> [Problem to solve] Among the records that follow, find the line with "In3GaP2As2 (Cm), under" and the line with "Pb3ZrTi2O9 (P4mm), +2.25%". Set down those lines and all lines between them exactly, without adding anything.

> [Data for the task]
| Crystal | Symmetry | System | Theory | net spin moment [μB/atom] | lab value |
|---|---|---|---|---|---|
| intermetallic SrMn2Bi2 | I4/mmm, No. 139 | external pressure of 0.5 GPa | PBEsol | 0.00 | - |
| Zr2Ti2PbGa | I4mm | - | WC | 0.25 | - |
| Fe3O4 (ferrosoferric oxide) | Fd-3m, No. 227 | external pressure of 5 GPa | SOGGA11 | 0.86 | Fe3O4 (magnetite, Fd-3m) at ambient pressure: saturation moment per atom 0.586 μB (0 K) |
| lanthanum copper silicide (LaCuSi) | P-6m2, No. 187 | keeping the LaZnSi lattice | PBEsol | 0.00 | - |
| quaternary Heusler MnCoNiSn | F-43m | +1% biaxial strain in the (001) plane | LDA | 1.17 | unstrained MnCoNiSn (F-43m): saturation moment per atom 1.2 μB (5 K, magnetisation isotherm to 50 kOe) |
| Ce2NBi | P4/nmm, No. 129 | - | HSE06 | 0.49 | - |
| intermetallic Ag2CuRu | I-4m2, No. 119 | - | HSE12s | 0.56 | - |
| Zr2Co2Au | Immm | - | PBEsol | 0.06 | - |
| Sb2CrO2S3 | I4/mmm, No. 139 | - | HSE06 | 0.29 | - |
| intermetallic Pd4Ni | I4/mmm, No. 139 | uniaxially strained by -2% along [110] | PBEsol | 0.41 | - |
| Co2AlSi | Fm-3m | +0.8% biaxial strain in the (110) plane | HISS | 0.37 | - |
| FeAlF5 | Immm | - | vdW-DF2 | 0.57 | - |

Simulation summary

Formula & Space group & System & Theory & Result & observed \\
\hline
Ta2O5 & Pbam & - & vdW-DF2 & V/N 17.4 Å³ per atom & Ta2O5 (Pmmm): volume = 12.73 Å³/atom (diffraction) \\
MgO & - & at a pressure of 1.5 GPa & PET-OMat-S (machine-learned potential) & V/N 9.5 Å³ per atom & MgO (Fm-3m) at ambient pressure: volume = 9.34 Å³/atom (diffraction) \\
Sr4Bi2O & #139 & - & SevenNet-l3i5+D3(BJ) (machine-learned potential) & V/N 31.1 Å³ per atom & - \\
ZrTiSi2 & #31 & uniaxial strain ε = -3% along [010] & r2SCAN & longest center-to-vertex distance in the Ti coordination polyhedron 2.759 angstrom; avg. transverse strain εT 0.832 % & - \\
Hf4ZnSi & I422 & +2% uniaxial strain along [110] & PET-OMAD-S (machine-learned potential) & V/N 18.7 Å³ per atom & - \\
wurtzite MgTe & - & (0001) in-plane biaxial strain of -1.5% & PBE & average electron effective mass 0.17 mₑ & - \\
SiGe & #156 & at a pressure of 4 GPa & PBEsol & V/N 20.5 Å³ per atom & - \\
GeSiO4 & #65 & +1% biaxial strain in (100), no Poisson relaxation & PBE & average nearest-neighbour interatomic distance 1.833 angstrom; shortest bond length from O to its first coordination sphere 1.824 angstrom; longest center-to-vertex distance in the O coordination polyhedron 1.979 angstrom & - \\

First-principles data

WMo2ReS8 (Imm2), under biaxial strain of +0.8% in the (010) plane; rev-vdW-DF2; electronic density of states near the Fermi level (within about 0.4 eV) 0.243 states/eV per atom
MgCdZnO3 (P3m1); DFT-PBEsol; bulk modulus B0 119 GPa
SrTiO3 (Amm2); rigid-ion Morse (force field) (remark: doubtful); atomic volume 12.1 A^3/atom; vs measured: SrTiO3 (Pm-3m): volume 11.91 Å³/atom (diffraction)
CoPdSi2 (P2_1), under biaxial strain of -1.5% in the (001) plane; PBE+rVV10L; calculated energy gap 0.00 eV
MgCd7Se3Te5 (Cm), -0.5% strain applied along the [010] axis; PBE+D3(BJ); calculated Eg (direct) 0.578 eV
ordered Hf0.5Zr0.5N (P-6m2); DFT-PBEsol; electronic density of states near the Fermi level (within about 0.4 eV) 0.256 states/eV per atom
NiVTe4 (P2_1/m); DFT-PBEsol; electronic density of states near the Fermi level (within about 0.4 eV) 0.608 states/eV per atom
In4TeSeS2, 2D slab, +2% in-plane uniaxial strain perpendicular to the shortest lattice vector; DFT-PBEsol; mh* (harmonic average over directions) 0.291 m_0
AgPt2BiO4 (I4/mmm); MACE-MPA-0 (machine-learned potential); bulk modulus B0 154 GPa
In3GaP2As2 (Cm), under biaxial strain of -0.8% in the (010) plane; MACE-MPA-0 (machine-learned potential); energy relative to the unstrained structure 1.224 meV/atom; average in-plane stress (σxx + σyy)/2 (tensile > 0) -0.929 GPa
MgCd2ZnTe4 (Pm), at p = 1.5 GPa; DFT (r2SCAN); a-axis lattice constant 7.780 Å; b-axis lattice constant 4.486 Å; c-axis lattice parameter 7.794 Å; mass per unit volume 5.342 g/cm³; nearest-neighbor distance averaged over all atoms 2.706 Å; shortest bond length from Zn to its first coordination sphere 2.643 Å
Mn2OS (P2_1/m); DFT-PBEsol; lowest zone-center optical phonon frequency (negative if imaginary) 63.77 cm^-1
InB2N2P (Amm2); mBJ; me* 0.54 m_0
CuGaW2O8 (C2/c); PBE0; calculated energy gap 2.46 eV
Mn2FeCo (Pmmm), under biaxial strain of +0.5% in the (001) plane; DFT (LDA) (remark: doubtful); electronic density of states near the Fermi level (within about 0.2 eV) 1.464 states/eV per atom
ZnNiB (Pmn2_1); DFT-PBE; atomic volume 10.9 A^3/atom
TaSnS3Se, 2D slab, biaxial in-plane strain ε = +2%; MS2; calculated energy gap 0.00 eV
CsGeI2Br (Pmmm), +0.8% biaxial strain in the (001) plane; DFT-PBEsol; largest I–ligand distance in the first coordination shell 2.999 Å; strain perpendicular to the (001) plane -0.487 %
ScSbSeTe2, 2D slab, biaxial in-plane strain ε = +4%; DFT (LDA) (remark: doubtful); electron affinity 4.62 eV
PbTiSe3 (Amm2); DFT-PBE (remark: doubtful); me* 1.11 m_0
NaAgCl2 (P4/mmm), under biaxial strain of +2.4% in the (110) plane; DFT-PBEsol; strain perpendicular to the (110) plane -1.809 %
Mn3Co4Ge4 (Immm); DFT-PBE; largest atomic spin magnetic moment 3.580 Bohr magnetons
PbMgCdSn2S5 (I4mm); DFT-PBE; mass per unit volume 5.232 g/cm³; nearest-neighbor distance averaged over all atoms 2.683 Å; a-axis lattice constant 4.078 Å; c-axis lattice parameter 28.31 Å; mean Mg-site bond distance (CN = 6) 2.766 Å
BaBSiH (P3m1); DFT-PBEsol; atomic volume 15.6 A^3/atom
hexagonal Co2Ge (P63/mmc); DFT-PBE; electronic density of states near the Fermi level (within about 0.2 eV) 1.109 states/eV per atom
Pb3ZrTi2O9 (P4mm), +2.25% (001) biaxial strain, out-of-plane dimension fixed; PBE+U; mh* (harmonic average over directions) 0.694 m_0
LiPtF6 (R-3), -1% strain applied along the [0001] axis; DFT-PBE; mean transverse strain ε_trans 0.437 %
Ru4GeSi3 (Pm); DFT-PBEsol; electronic density of states near the Fermi level (within about 0.2 eV) 0.673 states/eV per atom
Si3C5, 2D slab, biaxial in-plane strain ε = +0.8%; DFT (LDA) (remark: doubtful); electron affinity 4.41 eV
MoNbTi2O8 (C2/m), at p = 8 GPa; DFT-PBEsol; atomic volume 10.5 A^3/atom
ScY2AlO6 (R3), on the lattice of ScIn2AlO6; DFT-PBEsol; calculated Eg (direct) 4.620 eV
MgZn4O5 (I-4m2), at 2.5 GPa; SCAN; me* 0.23 m_0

Computed values

| Compound | Space group | Case | Method | Remark | Result |
|---|---|---|---|---|---|
| Sn3GeO8 | Pmmm | - | DFT-r2SCAN | - | lattice constant a 3.133 Å; lattice constant b 6.596 Å; lattice constant c 6.663 Å |
| LaMn2BSi2 | P4/mmm | Ga incorporated on the Si sublattice (Ga_Si), sublattice concentration 1/8 | MACE-MPA-0 (machine-learned potential) | - | substitution energy 0.39 eV |
| TiNb3C3 (11-20) surface | R3m | 7.7 Å thick film | DFT-r2SCAN | - | mean distance to the nearest neighbour 2.075 Å; distance between the film's outermost nuclei 6.239 Å; shortest distance between two atoms 1.988 Å |
| Mg3Rh3In | R-3m | Ir incorporated on the Rh sublattice (Ir_Rh), sublattice concentration 1/12 | MACE-MPA-0 (machine-learned potential) | - | substitution energy 0.45 eV |
| VPt2Pd6 | Fmmm | neutral missing Pt atom (Va_Pt), pure-element reservoirs, 27-atom supercell | r²SCAN+SOC | doubtful: it includes the strain energy of another functional's geometry | defect formation energy 1.27 eV |
| NbV5IrAu | Pmm2 | - | SOGGA | - | energy of formation -0.26 eV/atom |
| YNiGe | Pnma | - | SCAN+rVV10 | - | density of states within about 0.4 eV of the Fermi level 0.531 states/eV per atom |
| Sc5In3N8 | P4mm | - | TASK | - | calculated widest gap near the Fermi level 0.997 eV; calculated gap between filled and empty levels 0.997 eV |
| La8AsP3Te4 | R-3m | neutral missing La atom (V_La) (next to 3 P and 3 Te), pure-element reservoirs, 32-atom supercell | DFT-r2SCAN | - | defect formation energy 3.57 eV |
| MgSc2Zn (110) surface | P4mm | 8.9 Å thick film | HSEsol | - | calculated band gap 0.00 eV |
| BaIr8P4 | I4/m | - | DFT-r2SCAN | - | lattice constant a 10.39 Å; lattice constant c 3.960 Å; density 13.98 g/cm³; mean distance to the nearest neighbour 2.360 Å; shortest distance between two atoms 2.221 Å |
| Zr3Pt2PdAlIn2 | Amm2 | - | DFT-PBEsol | - | energy of formation -0.86 eV/atom |
| TiIr2 | Cmmm | - | vdW-DF | - | density of states within about 0.2 eV of the Fermi level 0.658 states/eV per atom |
| SrO3 (100) surface | Aea2 | 17.6 Å thick film | DFT-HSE06 | - | calculated band gap 4.35 eV |
| BaMgAgGa | R3m | neutral Mg on the Ag site (Mg_Ag), 32-site supercell | DFT-r2SCAN | - | mean outward shift of the defect site's first shell of neighbours 0.032 Å; largest shift of a host atom 0.205 Å |
| Fe4Co4Ni5 | I4/m | neutral missing Co atom (V_Co), pure-element reservoirs, 26-atom supercell | MACE-MPA-0 (machine-learned potential) | - | defect formation energy 1.65 eV |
First-principles data

We ran GFN1-xTB (tight binding) on GeSi₅C₂ [Amm2] (P = 1.5 GPa) and found that its average volume per atom is 16 Å^3/atom.
When NaFeO₆Br [P312] is calculated with hybrid DFT (HSE06), the net magnetization is 0.2 Bohr magnetons per atom.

compound, space group, system, functional, volume [Å^3/atom]
Tl6NbAsSe8, P-43m, -1% biaxial strain in the (001) plane, PBE, 31.9
ordered SnHgSe1.5Te0.5, "Pmmm, no. 47", -, PET-OMat-S (machine-learned potential), 27.4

Simulation summary

compound & space group & system & method & remark & formation energy from the elements [eV/atom] & experiment \\
\hline
CuI & P-3m1 & - & PET-OMat-S (machine-learned potential) & doubtful: it includes the strain energy of another functional's geometry & -0.24 & CuI (F-43m): formation enthalpy = -67.8 kJ/mol (298.15 K) \\
monoclinic ordered MnS$_{0.5}$Te$_{0.5}$ & Cm & - & DFT-PBE & - & -0.25 & - \\
tetragonal KBiTi$_{2}$O$_{6}$ & I$\bar{4}$2m & - & DFT-PBEsol & - & -2.50 & - \\
monoclinic Cd$_{2}$ZnO$_{3}$ & C2/m & - & rev-vdW-DF2 & doubtful: it includes the strain energy of another functional's geometry & -1.01 & - \\
trigonal CdMnTe$_{2}$ & P$\bar{3}$m1 & - & DFT (LDA) & - & -0.08 & - \\
orthorhombic ordered Sn$_{0.25}$Ge$_{0.75}$Te & Cmmm & - & DFT-PBEsol & - & -0.21 & - \\
2H-SiC & P6$_{3}$mc & - & DFT (r2SCAN) & doubtful: it includes the strain energy of another functional's geometry & -0.36 & SiC (cubic, F-43m): formation enthalpy = -65 kJ/mol \\
orthorhombic SnWO$_{5}$ & Pmc2$_{1}$ & - & DFT-PBE & doubtful: it includes the strain energy of another functional's geometry & -1.75 & - \\
hexagonal ordered W$_{0.5}$Mo$_{0.5}$Co$_{3}$ & P$\bar{6}$m2 & - & DFT (LDA) & doubtful: it includes the strain energy of another functional's geometry & -0.15 & - \\
monoclinic Pb$_{3}$Zr$_{2}$TiO$_{9}$ & Pm & - & WC & - & -2.57 & - \\
trigonal In$_{4}$PAs$_{2}$Sb & P3m1 & P3m1 ordered phase, 10% dissimilar pairs & DFT (r2SCAN) & - & -0.31 & - \\
tetragonal AgCd$_{2}$CCl & P4/mmm & - & MACE-MPA-0 (machine-learned potential) & - & 0.29 & - \\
DFT results

[r²SCAN] rhombohedral V2Mn3Ge2 (R3m): mean atomic volume = 15 Å³/atom
[r2SCAN+rVV10] orthorhombic Na2SrI4 (Imma): mean atomic volume = 42 Å³/atom
[r²SCAN] Cu4Au3Ga4 (P1): mean atomic volume = 15 Å³/atom
[r²SCAN] monoclinic Y2Rh2Cu (C2/c): mean atomic volume = 19 Å³/atom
- Y2Pd5Ga5 [Pmmm]: r²SCAN unscreened plasma energy of free electrons 4.88 eV, least unscreened plasma energy over polarisations 4.64 eV, lowest plasmon 13.20 eV, plasmonic quality −ε1/ε2 at 633 nm 0.58, sunlight absorbed by an opaque piece 35 %, daylight through a 10 nm film 42 %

{"compound": "Ag₂Mn₃V₃O₁₂", "space_group": "C2/c, #15", "method": "r²SCAN+U and HSE06", "high-frequency dielectric constant": 5.05, "ionic permittivity": 7.51, "optical refractive index": 2.25, "linear birefringence": 0.146, "electronic zero-frequency reflectivity R(0)": 0.148, "electronic contribution to the polarizability [Å³ per formula unit]": 33.9}
{"compound": "Li2SiF6", "space_group": "P321", "method": "hybrid DFT (HSE06)", "high-frequency dielectric constant": 1.91, "optical refractive index": 1.38, "linear birefringence": 0.007, "electronic zero-frequency reflectivity R(0)": 0.026, "electronic contribution to the polarizability [Å³ per formula unit]": 4.80}
{"compound": "Cu₃GeO₄", "space_group": "Pmn2₁, #31", "method": "PBEsol+U", "high-frequency dielectric constant": 8.72, "ionic permittivity": 5.83, "optical refractive index": 2.95, "linear birefringence": 0.733, "electronic zero-frequency reflectivity R(0)": 0.244, "electronic contribution to the polarizability [Å³ per formula unit]": 16.0}
{"compound": "dolomite-type BaSn(BO₃)₂", "method": "hybrid DFT (HSE06)", "high-frequency dielectric constant": 2.95, "optical refractive index": 1.72, "linear birefringence": 0.098, "electronic zero-frequency reflectivity R(0)": 0.070, "electronic contribution to the polarizability [Å³ per formula unit]": 12.1}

RbLiAc2S4 [Cmcm] was studied in r2SCAN+rVV10, where its ΔHf equals -2.15 eV/atom. Within r2SCAN, Sr3Au2Al4 [C2/m] is found to have a ΔHf of -0.50 eV/atom. Ti7V6 [R-3m] was studied in r2SCAN, where its ΔHf equals 0.14 eV/atom. Within r2SCAN+rVV10, LiCmPo2 [R-3m] is found to have a ΔHf of -1.16 eV/atom.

Task: estimate the PBE result for PtRu$_2$Pd$_3$Si$_3$ (Amm2) (remark: doubtful: it includes the strain energy of another functional's geometry).
Answer: energy of formation -0.5 eV/atom

Task: estimate the PBEsol result for Ti$_3$ZrO$_8$ (Cmmm).
Answer: energy of formation -3.2 eV/atom

Q: What does r²SCAN+rVV10 give for W2CrMoO12 (Cm)?
A: The energy of formation is -2.0 eV/atom.

Task: estimate the PET-OMAD-S (machine-learned potential) result for In$_2$Sc$_6$CN (Fm$\bar{3}$m).
Answer: energy of formation -1.0 eV/atom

Simulation summary

Formula  Space group  System  Method  Calculated energy gap [eV]  experimental value
hcp Ru  P63/mmc  -  r2SCAN+rVV10  0.00  band gap 0 eV (hexagonal, a metal, no gap)
Y₄Ga₂N  -  (001)-oriented film, around 15 Å in thickness, indices relative to the ordered structure's axes  DFT (PBEsol)  0.00  -
BaCu₂HfSe₄  I222, no. 23  -  sX-LDA  2.12  -
MoRh2  Pnma  (100) surface, 9.4 Å film  r2SCAN+D3(BJ)  0.00  bulk MoRh2 (ε, hexagonal, P63/mmc): band gap 0 eV (a metal, no gap)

> [Answer to this exercise]
In3GaP2As2 (Cm), under biaxial strain of -0.8% in the (010) plane; MACE-MPA-0 (machine-learned potential); energy relative to the unstrained structure 1.224 meV/atom; average in-plane stress (σxx + σyy)/2 (tensile > 0) -0.929 GPa
MgCd2ZnTe4 (Pm), at p = 1.5 GPa; DFT (r2SCAN); a-axis lattice constant 7.780 Å; b-axis lattice constant 4.486 Å; c-axis lattice parameter 7.794 Å; mass per unit volume 5.342 g/cm³; nearest-neighbor distance averaged over all atoms 2.706 Å; shortest bond length from Zn to its first coordination sphere 2.643 Å
Mn2OS (P2_1/m); DFT-PBEsol; lowest zone-center optical phonon frequency (negative if imaginary) 63.77 cm^-1
InB2N2P (Amm2); mBJ; me* 0.54 m_0
CuGaW2O8 (C2/c); PBE0; calculated energy gap 2.46 eV
Mn2FeCo (Pmmm), under biaxial strain of +0.5% in the (001) plane; DFT (LDA) (remark: doubtful); electronic density of states near the Fermi level (within about 0.2 eV) 1.464 states/eV per atom
ZnNiB (Pmn2_1); DFT-PBE; atomic volume 10.9 A^3/atom
TaSnS3Se, 2D slab, biaxial in-plane strain ε = +2%; MS2; calculated energy gap 0.00 eV
CsGeI2Br (Pmmm), +0.8% biaxial strain in the (001) plane; DFT-PBEsol; largest I–ligand distance in the first coordination shell 2.999 Å; strain perpendicular to the (001) plane -0.487 %
ScSbSeTe2, 2D slab, biaxial in-plane strain ε = +4%; DFT (LDA) (remark: doubtful); electron affinity 4.62 eV
PbTiSe3 (Amm2); DFT-PBE (remark: doubtful); me* 1.11 m_0
NaAgCl2 (P4/mmm), under biaxial strain of +2.4% in the (110) plane; DFT-PBEsol; strain perpendicular to the (110) plane -1.809 %
Mn3Co4Ge4 (Immm); DFT-PBE; largest atomic spin magnetic moment 3.580 Bohr magnetons
PbMgCdSn2S5 (I4mm); DFT-PBE; mass per unit volume 5.232 g/cm³; nearest-neighbor distance averaged over all atoms 2.683 Å; a-axis lattice constant 4.078 Å; c-axis lattice parameter 28.31 Å; mean Mg-site bond distance (CN = 6) 2.766 Å
BaBSiH (P3m1); DFT-PBEsol; atomic volume 15.6 A^3/atom
hexagonal Co2Ge (P63/mmc); DFT-PBE; electronic density of states near the Fermi level (within about 0.2 eV) 1.109 states/eV per atom
Pb3ZrTi2O9 (P4mm), +2.25% (001) biaxial strain, out-of-plane dimension fixed; PBE+U; mh* (harmonic average over directions) 0.694 m_0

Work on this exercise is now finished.